Does an iFrame have seniority over all elements in a page even with z-index set, etc.?
Add wmode=transparent as param.
Html solution
<iframe title="YouTube video player"
width="480" height="390"
src="http://www.youtube.com/embed/lzQgAR_J1PI?wmode=transparent"
frameborder="0"
>
jQuery solution:
$(document).ready(function () {
$('iframe').each(function(){
var url = $(this).attr("src");
$(this).attr("src",url+"?wmode=transparent");
});
});
Source http://www.scorchsoft.com/news/youtube-z-index-embed-iframe-fix
In a word, yes. However Youtube videos are Flash. Flash also has seniority over the Z-order. It will overlay whether it is in an IFRAME or not.
IFRAME and Flash are "heavyweight" objects. They have their own Window Manager objects (HWND in Windows), so they are either in front of other heavyweight objects or behind them.

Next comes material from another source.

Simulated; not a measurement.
{"formula": "Zr5Ni4Al", "space_group": "P4/m", "property": "shifts of the vibrations at Γ with pressure", "method": {"name": "harmonic modes at Γ, from force constants by perturbation theory in r²SCAN, in cells with 2% less and more volume, with the shape and atoms relaxed", "program": "The DFT code, with our own scripts for the modes and their slopes", "known_error": "In our only test on a metal, Sb, the slope was nearly twice the measured one, while in 14 insulators without moments, half of 62 measured slopes, all under 10 cm⁻¹ per GPa, were met within 0.4."}, "notes": ["A Grüneisen parameter is −d ln ν/d ln V, and a slope is that times the frequency over the bulk modulus, both at zero pressure and 0 K.", "In our tests, two codes' Grüneisen parameters differed by up to 0.15 for lines above 170 cm⁻¹, and mostly by up to 0.4 for those from 90 to 150, and none under 90 was compared. For a line near 90 cm⁻¹ that pressure softens fast, they were −5.9 and −4.4.", "In our tests on 20 non-magnetic metals in r²SCAN, 1.5 times the k-points along each axis changed the highest line's Grüneisen parameter by 3% or less in 18, and by 10 and 14% in the other two.", "The k-points can move a metal's low modes far: in our tests a denser mesh raised one by half in one metal, and made a large imaginary one real in another."], "caution": "Some of these results are doubtful; see the notes after them.", "values": {"highest_mode_slope_cm-1_per_GPa": 3.2, "highest_mode_gruneisen_parameter": 1.54, "least_gruneisen_parameter_of_modes_from_50_cm-1": -0.3, "modes": [{"frequency_cm-1": 88, "symmetry": "Au", "allowed_in": "infrared", "gruneisen_parameter": -0.3, "slope_cm-1_per_GPa": -0.2, "kinetic_energy_and_motion": "Zr 93%"}, {"frequency_cm-1": 102, "symmetry": "Eu", "allowed_in": "infrared", "gruneisen_parameter": 1.3, "slope_cm-1_per_GPa": 1.0, "kinetic_energy_and_motion": "Zr 83%"}, {"frequency_cm-1": 114, "symmetry": "Bg", "allowed_in": "Raman", "gruneisen_parameter": 1.1, "slope_cm-1_per_GPa": 0.9, "kinetic_energy_and_motion": "Ni 56%, Zr 44%"}, {"frequency_cm-1": 118, "symmetry": "Ag", "allowed_in": "Raman", "gruneisen_parameter": 1.2, "slope_cm-1_per_GPa": 1.0, "kinetic_energy_and_motion": "Zr 82%, Ni 18%"}, {"frequency_cm-1": 123, "symmetry": "Eg", "allowed_in": "Raman", "gruneisen_parameter": 1.6, "slope_cm-1_per_GPa": 1.4, "kinetic_energy_and_motion": "Zr 72%, Ni 28%"}, {"frequency_cm-1": 133, "symmetry": "Bu", "allowed_in": "neither Raman nor infrared", "gruneisen_parameter": 1.8, "slope_cm-1_per_GPa": 1.7, "kinetic_energy_and_motion": "Zr 61%, Ni 39%"}, {"frequency_cm-1": 155, "symmetry": "Eu", "allowed_in": "infrared", "gruneisen_parameter": 1.5, "slope_cm-1_per_GPa": 1.7, "kinetic_energy_and_motion": "Zr 50%, Ni 47%"}, {"frequency_cm-1": 159, "symmetry": "Ag", "allowed_in": "Raman", "gruneisen_parameter": 0.8, "slope_cm-1_per_GPa": 0.9, "kinetic_energy_and_motion": "Zr 81%, Ni 19%"}, {"frequency_cm-1": 161, "symmetry": "Bg", "allowed_in": "Raman", "gruneisen_parameter": 1.8, "slope_cm-1_per_GPa": 2.0, "kinetic_energy_and_motion": "Zr 58%, Ni 42%"}, {"frequency_cm-1": 168, "symmetry": "Bu", "allowed_in": "neither Raman nor infrared", "gruneisen_parameter": 1.6, "slope_cm-1_per_GPa": 1.9, "kinetic_energy_and_motion": "Ni 61%, Zr 39%"}, {"frequency_cm-1": 172, "symmetry": "Eu", "allowed_in": "infrared", "gruneisen_parameter": 2.21, "slope_cm-1_per_GPa": 2.7, "kinetic_energy_and_motion": "Ni 69%, Zr 30%"}, {"frequency_cm-1": 172, "symmetry": "Ag", "allowed_in": "Raman", "gruneisen_parameter": 2.04, "slope_cm-1_per_GPa": 2.5, "kinetic_energy_and_motion": "Ni 84%, Zr 16%"}, {"frequency_cm-1": 178, "symmetry": "Eg", "allowed_in": "Raman", "gruneisen_parameter": 1.72, "slope_cm-1_per_GPa": 2.2, "kinetic_energy_and_motion": "Ni 72%, Zr 28%"}, {"frequency_cm-1": 182, "symmetry": "Au", "allowed_in": "infrared", "gruneisen_parameter": 2.21, "slope_cm-1_per_GPa": 2.9, "kinetic_energy_and_motion": "Ni 61%, Zr 37%"}, {"frequency_cm-1": 186, "symmetry": "Eu", "allowed_in": "infrared", "gruneisen_parameter": 2.07, "slope_cm-1_per_GPa": 2.8, "kinetic_energy_and_motion": "Zr 56%, Ni 41%"}, {"frequency_cm-1": 207, "symmetry": "Bg", "allowed_in": "Raman", "gruneisen_parameter": 1.49, "slope_cm-1_per_GPa": 2.2, "kinetic_energy_and_motion": "Zr 87%"}, {"frequency_cm-1": 218, "symmetry": "Ag", "allowed_in": "Raman", "gruneisen_parameter": 2.34, "slope_cm-1_per_GPa": 3.6, "kinetic_energy_and_motion": "Ni 80%, Zr 20%"}, {"frequency_cm-1": 231, "symmetry": "Bg", "allowed_in": "Raman", "gruneisen_parameter": 1.8, "slope_cm-1_per_GPa": 3.0, "kinetic_energy_and_motion": "Ni 89%"}, {"frequency_cm-1": 263, "symmetry": "Au", "allowed_in": "infrared", "gruneisen_parameter": 1.2, "slope_cm-1_per_GPa": 2.3, "kinetic_energy_and_motion": "Al 93%"}, {"frequency_cm-1": 288, "symmetry": "Eu", "allowed_in": "infrared", "gruneisen_parameter": 1.54, "slope_cm-1_per_GPa": 3.2, "kinetic_energy_and_motion": "Al 83%, Zr 17%"}], "bulk_modulus_GPa": 140, "percent_change_of_axes_for_1_percent_of_volume": {"a": 0.31, "c": 0.38}}, "structure": {"cell": {"a": 7.166, "c": 3.311}, "sites": [["Zr", "1a", 0, 0, 0], ["Zr", "4k", 0.1878, 0.3525, 0.5], ["Ni", "4j", 0.1224, 0.632, 0], ["Al", "1c", 0.5, 0.5, 0]], "relaxed_in": "r²SCAN", "starting_structure": "a calculated one from the Materials Project"}, "ground_state": {"method": "r²SCAN", "program": "dft", "energy_above_hull_meV_per_atom": 15, "magnetic_order": "none"}, "notes_on_the_results": {"notes": ["If it's really a metal, free electrons largely hide the infrared lines.", "A separate calculation of its harmonic spectrum, by frozen waves, found no imaginary mode at its own wavevectors.", "The remaining notes are on the crystal's structure and ground state.", "Learned potentials relaxed some other structures of this formula and put them higher, and DFT didn't calculate them, so one may still be lower."]}, "run_times": {"this_property": ["r²SCAN relaxation in a fixed cell, 5 runs (10 atoms, 500 k-points): from 11 s (1 step) to 22 s (3 steps) on 16 vCPUs, summing to 78 s.", "r²SCAN DFPT Γ-point phonons with their ground state, 3 runs (10 atoms, 500 k-points): 12 to 24 min each on 16 vCPUs, summing to 54 min.", "Together these used 15 vCPU-hours."]}}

div, span, etc are "lightweight". That is they are drawn objects, drawn onto the Body (which is a heavyweight object), and managed by the browser, not the window manager.

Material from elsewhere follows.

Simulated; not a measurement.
{"formula": "Ba2GdInTe5", "space_group": "Cmc2_1", "property": "relaxed structure and ground state", "method": {"name": "optB86b-vdW", "program": "VASP 6.6.1", "in_general": "The crystal is relaxed with density functional theory in VASP, a plane-wave PAW code, using optB86b-vdW, a nonlocal van der Waals functional, with spin. DFT starts from a learned potential's guess (PET-MAD or PET-OMat) where that lies near the starting structure, and from the starting structure too where the guess goes far. A few collinear magnetic orders are tried wherever a moment survives, and the relaxation keeps the starting symmetry unless such an order lowers it. All this is at 0 K, for perfectly ordered crystals, without zero-point energy, spin–orbit coupling or a Hubbard U. VASP gives the energies, forces and stresses, and our own optimiser moves the atoms and the cell, with the stress corrected for the finite cutoff.", "caveats": ["Spin–orbit coupling, which is left out, may narrow or close this gap. In our tests on 257 tellurides, pooled over methods from PBE and r²SCAN to hybrids and G₀W₀, it took 0.2 eV off the gap in the median, and up to 0.6."]}, "caution": "Some of these results are doubtful; see the notes after them.", "structure": {"cell": {"a": 4.565, "b": 20.199, "c": 14.099}, "sites": [["Ba", "4a", 0, 0.1193, 0], ["Ba", "4a", 0, 0.1298, 0.3664], ["Gd", "4a", 0, 0.2083, 0.6663], ["In", "4a", 0, 0.4445, 0.2474], ["Te", "4a", 0, 0.048, 0.6272], ["Te", "4a", 0, 0.2928, 0.0203], ["Te", "4a", 0, 0.3096, 0.3218], ["Te", "4a", 0, 0.3575, 0.6812], ["Te", "4a", 0, 0.4954, 0.9232]], "relaxed_in": "optB86b-vdW", "starting_structure": "a measured one from the Crystallography Open Database", "before_relaxation": {"space_group": "Cmc2_1", "cell": {"a": 4.501, "b": 20.064, "c": 14.078}, "sites": [["Ba", "4a", 0, 0.1191, 0], ["Ba", "4a", 0, 0.1308, 0.3674], ["Gd", "4a", 0, 0.2091, 0.6648], ["In", "4a", 0, 0.4442, 0.2483], ["Te", "4a", 0, 0.0499, 0.631], ["Te", "4a", 0, 0.292, 0.0218], ["Te", "4a", 0, 0.3097, 0.3166], ["Te", "4a", 0, 0.3562, 0.6818], ["Te", "4a", 0, 0.4959, 0.9207]]}}, "values": {"volume_Å3_per_atom": 36.11, "density_g_per_cm3": 6.05, "formation_energy_eV_per_atom": -1.353, "band_gap_eV": 0.54, "least_direct_gap_eV": 0.54, "magnetic_order": "ferromagnetic", "net_spin_moment_μB_per_formula_unit": 7.0, "largest_atomic_spin_moment_μB": 6.9}, "measured": ["The calculation began from the structure of COD 4330903 (Yin et al., Inorganic Chemistry, 2012, doi:10.1021/ic301655e)."], "notes_on_the_results": {"notes": ["Relaxed Ba₂GdInTe₅: space group Cmc2_1, 18 atoms in the primitive cell, 36.11 Å³ per atom, 6.05 g/cm³", "Neighbours: Ba1 and Ba2 have 8 Te at 3.46 to 4.03 Å. Gd has 6 Te at 3.02 to 3.28 Å [GdTe₆ octahedron, angles 83 to 96°]. In has 4 Te (1 at 2.76, 2 at 2.85 and 1 at 2.92 Å) [InTe₄, with angles of 95, 105, 107 and 121°]. Te1 has 2 In at 2.85 Å (107° apart), 1 Gd at 3.28 Å and 2 Ba at 3.83 and 4.03 Å. Te2 has 2 Gd at 3.07 Å (96° apart) and 3 Ba at 3.52 Å. Te3 has 1 In at 2.92 Å, 2 Gd at 3.19 Å and 3 Ba at 3.69 Å. Te4 has 1 Gd at 3.02 Å and 4 Ba (2 at 3.46 and 2 at 3.48 Å). Te5 has 1 In at 2.76 Å and 4 Ba (2 at 3.50 and 2 at 3.56 Å).", "Formation energy: −1.353 eV per atom, from bcc Ba (space group Im-3m), hcp Gd (space group P6_3/mmc, antiferromagnetic in optB86b-vdW, unlike the real metal), tetragonal In (space group I4/mmm) and trigonal Te (space group P3_121).", "Magnetism: undecided, since the lowest states are too close to rank with confidence. One has opposed spins and no net moment, and the results here are for another, which is ferromagnetic, with a net moment of 7.00 μB per formula unit (μ₀M = 0.251 T). The moments within atomic spheres, whose radii are about 0.4 of each atom's shortest bond and so grow with it, are Gd 6.90 μB.", "No state is clearly lower than this one, of those found from seven collinear starts. On the structure relaxed from parallel spins, rougher runs with fewer k-points give the states these energies in meV per Gd, by the share of Gd–Gd pairs that are opposed: all at 4.57 Å, half at 7.59 Å and half at 10.34 Å, −3.1; none at 4.57 Å, half at 7.59 Å and all at 10.34 Å, −0.5; none at 4.57 Å, all at 7.59 Å and all at 10.34 Å, −0.4; none at 4.57 Å, all at 7.59 Å and none at 10.34 Å, −0.3; parallel, 0. With each relaxed and with the full k-points, the best other state lies 3.0 meV per Gd lower. That is within these runs' error, and here parallel spins are shown. The list leaves out further states, from −0.3 up.", "Band gap (optB86b-vdW): 0.54 eV, direct, at Γ. Both edges belong to the majority spin. Spin–orbit coupling, which is left out, may narrow or close this gap. In our tests on 257 tellurides, pooled over methods from PBE and r²SCAN to hybrids and G₀W₀, it took 0.2 eV off the gap in the median, and up to 0.6."]}, "run_times": {"this_calculation": ["The learned potential PET-OMat, first guess at the structure, which DFT may not use (18 atoms): 18 s on 4 vCPUs (AMD EPYC).", "VASP, optB86b-vdW single point, 11 runs (spin-polarised): from 3.5 min (18 atoms, 24 k-points, light settings) to 1.8 h (36 atoms, 12 k-points, light settings) on 32 vCPUs, summing to 5.9 h.", "The learned potential PET-OMat, finite-difference Hessian to precondition DFT's relaxation, 4 runs: from 12 s (18 atoms) to 16 s (36 atoms) on 4 vCPUs (AMD EPYC), summing to 57 s.", "VASP, optB86b-vdW relaxation, 4 runs (spin-polarised): from 24 min (18 atoms, 40 k-points, 3 steps) to 4.9 h (36 atoms, 20 k-points, 3 steps) on 32 vCPUs, summing to 8.5 h.", "VASP, optB86b-vdW single point with band energies (18 atoms, 40 k-points, bands at 70 k-points, spin-polarised): 36 min on 32 vCPUs (AMD EPYC).", "Together these used 480 vCPU-hours."]}}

As far as the operating system window manager is concerned, they are just pretty pictures drawn by the browser. That's why they cannot overlay "real" objects (or what the window manager thinks of as real).

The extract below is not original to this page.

(21.1 meV per formula unit) isn't counted as this route's barrier.", "In r²SCAN+rVV10 the band with the layers changing roles turns sharply at its highest image, which thus wasn't climbing when the band ended. So that barrier is only that image's height, and may be no saddle's.", "On the route with the layers changing roles HSE06 has only a point at the r²SCAN+rVV10 top, and is much lower there. Its own top may lie elsewhere on that band and be higher, so that point can't show that this route is its easiest.", "The structure found as the free path's top lies no higher than an end of its path in r²SCAN+rVV10 (-8.6 meV per formula unit) and HSE06 (-5.5 meV per formula unit), so no barrier is given.", "r²SCAN+rVV10 found no saddle near the free path's top, which was only relaxed across PET-MAD's path, and wasn't relaxed in other functionals.", "The free path's top lies at 1.18 eV a cell in PET-MAD and -0.27 in r²SCAN+rVV10, where an atom has moved 0.81 Å from the path. So the search is a poor guide here, and it wasn't tested that this saddle still joins the two states."]}, "run_times": ["tighter r²SCAN+rVV10 relaxations of the phases in our DFT code, 12 runs (96 atoms): 61 to 261 s each on 8 vCPUs (AMD EPYC, Intel Xeon).", "one route's r²SCAN+rVV10 relaxations and elastic bands in our DFT code, with starts and steps from PET-MAD, 4 runs (96 atoms): 492 to 2,186 s each on 8 vCPUs (AMD EPYC, Intel Xeon).", "a search for paths with PET-MAD, and its r²SCAN+rVV10 saddles in our DFT code, 2 runs (96 atoms): 1,224 to 1,793 s each on 16 vCPUs (Intel Xeon).", "r²SCAN+rVV10 single points in our DFT code, with a search for lower electronic states and Bader charges (96 atoms): 1,368 s on 8 vCPUs (AMD EPYC).", "the phases, bands and saddle relaxed again in r²SCAN, in our DFT code, with steps from PET-MAD (96 atoms): 1,319 s on 8 vCPUs (AMD EPYC).", "tighter r²SCAN relaxations of the phases in our DFT code (96 atoms): 179 s on 8 vCPUs (AMD EPYC).", "r²SCAN single points in our DFT code, with a search for lower electronic states (96 atoms): 818 s on 8 vCPUs (Intel Xeon).", "the phases, bands and saddle relaxed again in PBEsol, in our DFT code, with steps from PET-MAD (96 atoms): 1,779 s on 8 vCPUs (Intel Xeon).", "tighter PBEsol relaxations of the phases in our DFT code (96 atoms): 199 s on 8 vCPUs (AMD EPYC).", "PBEsol single points in our DFT code, with a search for lower electronic states (96 atoms): 352 s on 8 vCPUs (Intel Xeon).", "the phases, bands and saddle relaxed again in LDA, in our DFT code, with steps from PET-MAD (96 atoms): 1,878 s on 8 vCPUs (AMD EPYC).", "tighter LDA relaxations of the phases in our DFT code (96 atoms): 258 s on 8 vCPUs (AMD EPYC).", "LDA single points in our DFT code, with a search for lower electronic states (96 atoms): 185 s on 8 vCPUs (Intel Xeon).", "HSE06 single points in our DFT code, with a search for lower electronic states (96 atoms): 61 s on one H100.", "r²SCAN+rVV10 single points in our DFT code, with a search for lower electronic states and Berry phases (96 atoms): 2,436 s on 8 vCPUs (AMD EPYC).", "r²SCAN single points in our DFT code, with a search for lower electronic states and Berry phases (96 atoms): 2,267 s on 8 vCPUs (AMD EPYC).", "PBEsol single points in our DFT code, with a search for lower electronic states and Berry phases (96 atoms): 538 s on 8 vCPUs (AMD EPYC).", "LDA single points in our DFT code, with a search for lower electronic states and Berry phases (96 atoms): 585 s on 8 vCPUs (Intel Xeon).", "r²SCAN+rVV10 single points in our DFT code, with a search for lower electronic states, 3 runs (96 atoms): 171 to 538 s each on 8 vCPUs (AMD EPYC, Intel Xeon)."]}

They have to be lightweight because they would rapidly exhaust the window manager if every DIV and SPAN and A had to reserve OS resources.
If you want the Flash applet to be rendered according to the same z-index rules of any other HTML element, then you need to set the WMODE attribute for the included flash.
See:
http://www.communitymx.com/content/article.cfm?cid=E5141
differences between using wmode="transparent", "opaque", or "window" for an embedded object on a webpage
Is very simple, just add this parameters to your iframe url and thats it:
<iframe title="YouTube video player" width="480" height="390" src="http://www.youtube.com/embed/lzQgAR_J1PI?wmode=transparent" frameborder="0" wmode="Opaque">
Good luck!
Hmm, the problem here is that I don't have control over the flash elements. I'm basically just pulling the embedded iFrame HTML from the youtube site which only contains the tags. So I can't set the WMODE attribute.
Late answer but: yes you can. Just tack ?wmode=opaque onto the yt url.
<iframe src="http://www.youtube.com/embed/vRH3Kq5qDw4?wmode=opaque".............
To get this to work in IE (at least 7 and 8) you must add this:
<param name="wmode" value="transparent" />
I don't believe there is a way to append this to the iframe URL so your content needs to have this, probably between object tags.